GrapeUL-YOLO: bidirectional cross-scale fusion with elliptical anchors for robust grape detection in orchards.
Xiuli Zhu, Zhenghong Yu, Chengwei Li
Abstract
Open AccessAccurate grape detection in orchards is a core link in realizing automated harvesting. To address the challenges in orchard environments, such as complex grape backgrounds, variable lighting conditions, and dense occlusion of fruits, this study proposes a highly robust real-time grape detection model for orchard scenarios, namely Grapevine Ultra-Lightweight YOLO (GrapeUL-YOLO). Based on YOLOv11, this model enhances detection performance through three innovative designs: firstly, it adopts a Cross-Scale Residual Feature Backbone (CSRB) as the feature extraction network, combining 16 × downsampling operation with modules such as C3k2_SP and SPPELAN, which reduces computational complexity while retaining multi-scale features of grapes from small clusters to entire clusters; secondly, it constructs an Adaptive Bidirectional Fusion Network (ABFN) in the detection Neck, and through CARAFE content-aware upsampling and a bidirectional cross-scale concatenation mechanism, it strengthens the interaction between spatial details and semantic information, thereby improving the feature fusion capability in scenes with dense occlusion; thirdly, it designs a shape-adaptive detection Head, which uses customized elliptical anchor boxes to match the natural shape of grapes and detects grape targets of different sizes according to scale division.

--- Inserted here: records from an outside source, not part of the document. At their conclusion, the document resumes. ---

First-principles data

CaMoO4 (I41/amd), (110) surface, 10.4 Å film; HSE06 hybrid DFT; specific surface energy 0.5 J m-2
(001) lithium monoarsenide surface (P21/c, no. 14), film 9.4 angstroms in thickness; WC; specific surface energy 0.4 J m-2
PtBaGe3 (I4mm, no. 107), Pd on the Pt site, site fraction 1/5; HSE06 hybrid DFT; substitutional energy 0.4 eV
Ta3Mo8 (C2/m), (110) surface, 8.3 Å film; rev-vdW-DF2; work function 4.3 eV
Al8Cu2Ni2W3Ru (Fmmm, no. 69); GGA-PBEsol; mean density of states in a window of roughly ±0.4 eV centred on EF 0.506 states/eV per atom; G_VRH 62.89 GPa; polycrystalline Young's modulus (Hill) 168.0 GPa; highest Γ-point phonon frequency of the simulation cell 361.6 1/cm; VRH Poisson's ratio 0.335; longitudinal acoustic velocity (polycrystalline average) 5.454 km s⁻¹
Ga2STe2 (Cm, no. 8); GGA-PBEsol; average volume per atom 28 Å³ per atom
Sc7Rh2Se2 (Imm2); PET-OMat-S (machine-learned potential) (remark: without LO-TO splitting); highest phonon wavenumber at q = 0 (without LO–TO splitting) 263 1/cm
Al4Ga2PdY (P4/mmm, no. 123), neutral Y self-interstitial, 32-atom host supercell, chemical potentials taken from the elemental phases; MACE-MPA-0 (machine-learned potential); formation energy 1.8 eV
## CuLaBaS3 in Pnma
r2SCAN+rVV10 results
average Bader charge of Ba: 1.48 e
average Bader charge of La: 1.88 e
average Bader charge of Cu: 0.41 e
average Bader charge of S: -1.25 e

## Sr2IrP in Amm2
r2SCAN+rVV10 results
average Bader charge of Sr: 1.31 e
average Bader charge of Ir: -1.47 e
average Bader charge of P: -1.16 e

## Ti3Cu2Au in P4mm
r²SCAN results
average Bader charge of Ti: 1.01 e
average Bader charge of Cu: -0.86 e
average Bader charge of Au: -1.12 e

## Nb2Rb5S4Cl9 in Immm
r2SCAN+rVV10 results
average Bader charge of Rb: 0.86 e
average Bader charge of Nb: 1.90 e
average Bader charge of S: -0.40 e
average Bader charge of Cl: -0.73 e

## ordered AuI0.75Cl0.25 in Cmm2
r2SCAN+rVV10 results
average Bader charge of Au: 0.11 e
average Bader charge of I: -0.02 e
average Bader charge of Cl: -0.38 e

## PdPt4Zn in P-1
r²SCAN results
average Bader charge of Pd: 0.12 e
average Bader charge of Pt: -0.21 e
average Bader charge of Zn: 0.74 e

## Eu2Os3B5 in C2
r²SCAN results
average Bader charge of Eu: 1.38 e
average Bader charge of Os: -0.44 e
average Bader charge of B: -0.29 e

## Cu2Au8Ge in Immm
r²SCAN results
average Bader charge of Cu: 0.40 e
average Bader charge of Au: -0.17 e
average Bader charge of Ge: 0.53 e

compound & system & theory & theoretical min. direct gap [eV] \\
\hline
sinoite (disilicon dinitride oxide) & +4.5% biaxial strain in the (001) plane & hybrid DFT (HSE06) & 5.905 \\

Calculated properties

Calculations on Cu₉Li₆O₃₂P₈ (space group P1̄, no. 2) with r2SCAN+U yield a mass density of 3.91 g/cm3 and an E_hull (compound itself excluded from the hull) of 10 meV per atom.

Computed values

formula; space group; system; functional; result
PtSbF; P3m1; under 2 GPa pressure; rev-vdW-DF2; calculated electronic band gap 0.00 eV
CdZnSeTe; Pmm2; -2% biaxial strain in the (001) plane; Stillinger-Weber (force field); "energy relative to the unstrained structure 5.475 meV/atom; direction-averaged in-plane stress σip (positive for tension) -1.622 GPa"
IrPt; R-3m; -; LAK; "DOS near EF (about ±0.2 eV) 1.292 states/eV per atom; average Fermi velocity 4.889 10⁵ m/s"
Ta5TiC3Si3; Cm; (001) plane strained biaxially by -2.25%; PBEsol; atomic volume 13.3 Å³ per atom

Cd8Se3STe4 (space group Pm)
functional: MS1
remark: doubtful: it includes the strain energy of another functional's geometry
formation energy referenced to the R3m phases of Cd2SeTe and Cd2STe: 0.675 meV atom⁻¹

PbSn3Mo2 (Fmm2); PET-OMat-S (machine-learned potential) (remark: without LO-TO splitting); top optical phonon: 211 cm-1
α-SnS (Pnma), under biaxial strain of -1.5% in the (001) plane; MACE-MPA-0 (machine-learned potential) (remark: without LO-TO splitting); top optical phonon: 279 cm-1
BSe (R-3m), +1.6% biaxial strain in the (0001) plane; rev-vdW-DF2 (remark: without LO-TO splitting); top optical phonon: 1025 cm-1
AuTa2 (P4/nmm); r²SCAN (remark: without LO-TO splitting); top optical phonon: 186 cm-1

First-principles data

We ran r²SCAN on Zn_Si at the Σ11 (113)[1-10] symmetric tilt grain boundary in CaF2-type CoSi₂ (Si substitutional site, 1.6 Å off the boundary plane, 1 solute/0.94 nm²) (remark: not checked against measurements) and found that its energy change on moving the solute from a substitutional site in bulk CoSi₂ to the segregation site is -0.89 eV.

Simulation summary

formula; symmetry; functional; mean radius of the first coordination shell around the antimony site [angstrom]
Ag3Sb11; Cm; HSE06 hybrid DFT; 2.826
monoclinic InGa2BSb3P; Cm, monoclinic; r2SCAN meta-GGA; 2.589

At the r²SCAN level, the FeNi8(100) surface (I4/mmm) (terminated by 3 Ni over FeNi2) shows a surface energy per unit area of 2.6 J m-2.
At the r²SCAN level, the BaSr2O3(10-11) surface (P-3m1) (terminated by half a plane of Ba over O) shows an outward displacement of the outermost Ba atoms relative to the slab centre of 0.28 Å.
According to r²SCAN+rVV10 with HSE06 band edges, the O vacancy in C6H2PO2F5 (P2_1) (2a site at (0.26, 0.17, 0.03)) has a ZPL of the conduction-band-to-defect transition (initial charge state +1) of 4.53 eV, a lattice relaxation energy for electron capture by the +1 charge state of 2.25 eV, a vertical emission energy for radiative electron capture by the +1 state of 2.28 eV and an emission linewidth at room temperature for electron capture by the +1 charge state of 0.97 eV.
According to r²SCAN, the Pd5Ge(023) surface (C2/m) (terminated by PdGe over 8 Pd) has a surface energy per unit area of 1.4 J m-2.
According to r²SCAN+rVV10 with HSE06 band edges, O-site Cl in TaOI2 (C2/m) has a 300 K emission peak width (FWHM) for capture of a VBM hole by the 0 charge state of 0.28 eV.
At the r²SCAN+rVV10 level, manganese dissolved at low concentration in laitakarite (Bi4Se3) (remark: it replaces Bi) shows a heat of solution ΔH_sol at the solubility limit of 0.37 eV, a solute misfit volume of -14.8 Å³ per solute atom and an impurity moment μ_imp of 4.5 μB.
According to r²SCAN, the C14 Laves phase NbFe2(0001) surface (terminated by 3 Fe over Nb) has a WF of 4.4 eV.
According to r²SCAN+rVV10 with HSE06 band edges, Se-site P in BiSe2 (C2/m) (4i, frac. coords. 0.42 0 0.04, growth conditions minimizing the defect's E_form) (remark: further charges may be stable) has a defect formation energy E^f for a mid-gap Fermi level of 1.18 eV.
At the r²SCAN+rVV10 with HSE06 band edges level, Sb on Te's site in Te2SO7 (Pmn21) (remark: further charges may be stable; The perfect crystal gains by a distortion that a defect or a carrier set off in another calculation, so it is probably unstable at 0 K, and these numbers are for the undistorted form) shows a trap level E_t − E_v (+1/-1) of 1.56 eV and a trap depth E_c − E_t (+1/-1) of 2.89 eV.
According to HSE06, the CaZn7O8(10-10) surface (P3m1) (terminated by Zn2O over O, from the bulk band edges) has a CBM depth below vacuum of 4.5 eV.
At the r²SCAN level, a hole trapped by its own lattice distortion in BaZr2F10 (C2/c) shows an E_trap of 2.28 eV, an energy level above the valence band maximum of 5.18 eV and a lattice distortion energy of 2.90 eV.
At the HSE06 level, the thortveitite-type Mn2V2O7(010) surface (terminated by Mn over 2 O, from the bulk band edges) shows an ionization energy of 6.2 eV. In experiments on Mn2V2O7 (phase not stated), the ionisation energy is 5.5 eV (film, UPS).
According to r²SCAN+rVV10 with HSE06 band edges, Se on the In site in chalcopyrite AgInSe2 (I-42d) has a trap level E_t − E_v (+1/0) of 0.39 eV, a trap depth E_c − E_t (+1/0) of 0.55 eV, a trap level E_t − E_v (0/-1) of 0.71 eV and a trap depth E_c − E_t (0/-1) of 0.22 eV.
According to DD-RSH-CAM, interstitial Mg in ZrO2 (P42/nmc) (remark: further charges may be stable) has a trap level E_t − E_v (+2/+1) of 5.79 eV and a trap depth E_c − E_t (+2/+1) of 0.87 eV.
At the r²SCAN level, a random alloy of Ga0.75Fe0.25N (F-43m) shows an average magnitude of the local Fe spin moment (atomic spheres) of 3.45 μB and an average magnitude of the local N spin moment (atomic spheres) of 0.08 μB.
At the HSE06 level, the (101) surface of anti-Ruddlesden–Popper Ca4As2O (I4/mmm) (ending in Ca over As, from the bulk band edges) shows an ionization energy of 3.2 eV.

Computed values

monoclinic ZrO2 (P21/c), Cu on Zr's site, charge 0, spin 1/2, about C1 symmetry, nucleus: O with 2 Zr at 2.08 to 2.11 Å and 1 O at 2.38 Å, with the most spin
functional: HSE06 hybrid DFT
principal component of A(¹⁷O) with the smallest absolute value: 75.0 MHz
intermediate-magnitude principal value of the ¹⁷O hyperfine tensor: 77.3 MHz
¹⁷O HFC principal value A_ii (greatest in magnitude): -285 MHz
core-polarisation term of the isotropic ¹⁷O HFCC: 104 MHz

m-hafnium oxide, missing hafnium atom (VHf), charge -3, spin 1/2, about C1 symmetry, nucleus: O with 4 Hf at 2.17 to 2.29 Å and 1 O at 2.20 Å, 2.2 Å from the atom with the most spin
functional: HSE06 hybrid DFT
remark: this charge is never the stable one
principal component of A(¹⁷O) with the smallest absolute value: -25.8 MHz
intermediate-magnitude principal value of the ¹⁷O hyperfine tensor: -26.3 MHz
¹⁷O HFC principal value A_ii (greatest in magnitude): -125 MHz
core-polarisation term of the isotropic ¹⁷O HFCC: 27.7 MHz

Experimental results show that on the Embrapa WGISD dataset, the mAP@0.5 of GrapeUL-YOLO reaches 0.912, and the mAP@0.5:0.95 is 0.576, both outperforming 9 mainstream models including CenterNet and YOLOv11; meanwhile, the model has only 5.11M parameters and an average detection time of 16.9ms per image, achieving a balance between high precision and lightweight, and providing an efficient solution for automated grape detection and harvesting in orchards.